Wednesday 21 February 2018

AIB market share hit by mortgage price war

AIB headquarters in Ballsbridge
AIB headquarters in Ballsbridge

Gretchen Friemann

AIB's share of the mortgage market slackened in the last quarter as the part-nationalised lender faced intensifying competition from rivals.

The bank's decline in market share - from 37pc to 34pc in new mortgage drawdowns - marked the sole disappointment in the better than anticipated interim results, which set investors' pulses racing and propelled the share price to its highest level since June when the Government shed a 28.8pc stake in AIB in a €3.4bn initial public offering.

Yesterday the stock climbed 3.9pc to €5.76 in early morning trading before sliding back to €5.592.

Much of the ebullience stemmed from reassurances the bank will not be forced to set aside more cash to deal with the industry-wide tracker mortgage crisis.

Another €500m clipped off its now €7.3bn worth of impaired loans - the most challenged segment of its non-performing exposures, also boosted sentiment.
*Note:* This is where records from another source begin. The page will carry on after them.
DFT results

Hf2TiCN2 in I4/mmm, neutral N vacancy, 30-atom cell, from the pure elements by PBE (remark: doubtful) → formation energy 3.2 eV
InGaAl2N4 in #156, (11-20) face, t_film = 4.9 Å by LDA (remark: doubtful: it includes the strain energy of another functional's geometry) → surface energy per unit area 2.0 J m-2
Mg2Cd6S3Se5 in #8 by PBE → theoretical VBM–CBM gap 0.9 eV
Cu3Au-type Cu3Pt by MACE-MPA-0 (machine-learned potential) → bulk modulus B0 154 GPa
cubic BAs, V_B (q = 0), simulation box of 32 atoms by PBE (remark: doubtful: the moment doesn't fit the electron count, so bands are partly filled on this k-mesh) → cell spin magnetic moment 1.667 μ_B, highest spin magnetic moment among all atomic sites 0.087 μ_B
Cu2O in Pn-3m by HSE06 → theoretical widest gap in the density of states around EF 2.125 eV, theoretical gap between the highest occupied and lowest unoccupied levels 2.125 eV [lab value: band gap = 2.06 eV (cuprite)]
wurtzite GaP, (11-20) face, t_film = 7.7 Å by HSE06@PBE → theoretical minimum vertical band gap 2.580 eV [lab value: GaP (P63mc): band gap = 2.19 eV (nanostructure, film, 10 K, photoluminescence excitation)]
GeSi2 in P-1 by PBE → a 3.939 angstrom, length of lattice vector b 6.812 angstrom, unit cell dimension c 10.40 angstrom
yuanjiangite (AuSn) by LDA → ΔEf -0.2 eV atom⁻¹ [lab value: formation enthalpy = -30.5 kJ/mol (hexagonal, 298 K)]
TlAlSSe in #160 by PBEsol → a 3.653 angstrom, unit cell dimension c 22.57 angstrom, ρ 6.540 g/cm3, nearest-neighbor distance averaged over all atoms 2.667 angstrom, closest atom–atom distance 2.459 angstrom
delta-MoN in #186, W_Mo (site 2 of 2), 1 out of 16 by r2SCAN → a 5.733 angstrom, unit cell dimension c 5.648 angstrom, mean distance between the dopant and its 6 nearest neighbours 2.158 angstrom, volume change per atom 0.045 %
Ga5PAs2Sb2 in #160 by PBEsol → a 4.102 angstrom, unit cell dimension c 50.28 angstrom, ρ 5.255 g/cm3, nearest-neighbor distance averaged over all atoms 2.464 angstrom, closest atom–atom distance 2.348 angstrom
hcp Pd in P63/mmc, (10-10) surface, 9.4 Å film by PBEsol (remark: doubtful: the cells may differ in a second way, such as a distortion that only some of them made, so their differences needn't come from the stated change) → nearest-neighbor distance averaged over all atoms 2.659 angstrom, slab thickness between the outermost nuclei 6.965 angstrom, closest atom–atom distance 2.659 angstrom
CoPdSi2 in #4, (001) face, t_film = 4.6 Å by revPBE → average DOS within approximately ±0.2 eV of the Fermi level 0.522 states/eV per atom
r-BN, nanosheet, 3 monolayers by LDA (remark: doubtful) → VBM depth below vacuum 6.0 eV
TaCr2 in #194, (10-10) face, t_film = 4.2 Å by r2SCAN (remark: doubtful) → average DOS within approximately ±0.2 eV of the Fermi level 1.459 states/eV per atom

The one jarring element was its declining market share in the new mortgage market. AIB remains the biggest player in the sector but the reversal highlighted the challenge it faces in maintaining this position as ultra-low base rates, rising employment and property valuations trigger a price war.

In September, AIB cut both its standard variable rates and fixed rate home loans - a decision now seen as an attempt to arrest the inroads made by competitors. According to Owen Callan the latest results indicate the bank's market share had declined to the high twenties over the summer as consumers snapped up more attractive fixed-rate mortgages from rival lenders.

Both KBC and Permanent TSB have repeatedly cut their rates over the past year, piling pressure on market leaders, AIB and Bank of Ireland.

Davy's Stephen Lyons said the latest results to the end of September imply AIB's share of the new mortgage market has dropped to the low 30s.

Part of the problem, according to Mr Callan, is that margins remain relatively attractive and the European Central Bank's low base rates, which are not predicted to move until 2019, offer scope for further mortgage rate cuts.

There are questions too about whether AIB was caught on the back foot. Its market momentum was based around standard variable rates but recent figures from the Central Bank show consumers have preferred competitive fixed-rate mortgages rather than cheap SVR rates.

On a conference call to analysts CEO Bernard Byrne said the bank continues to target that "mid-30s range".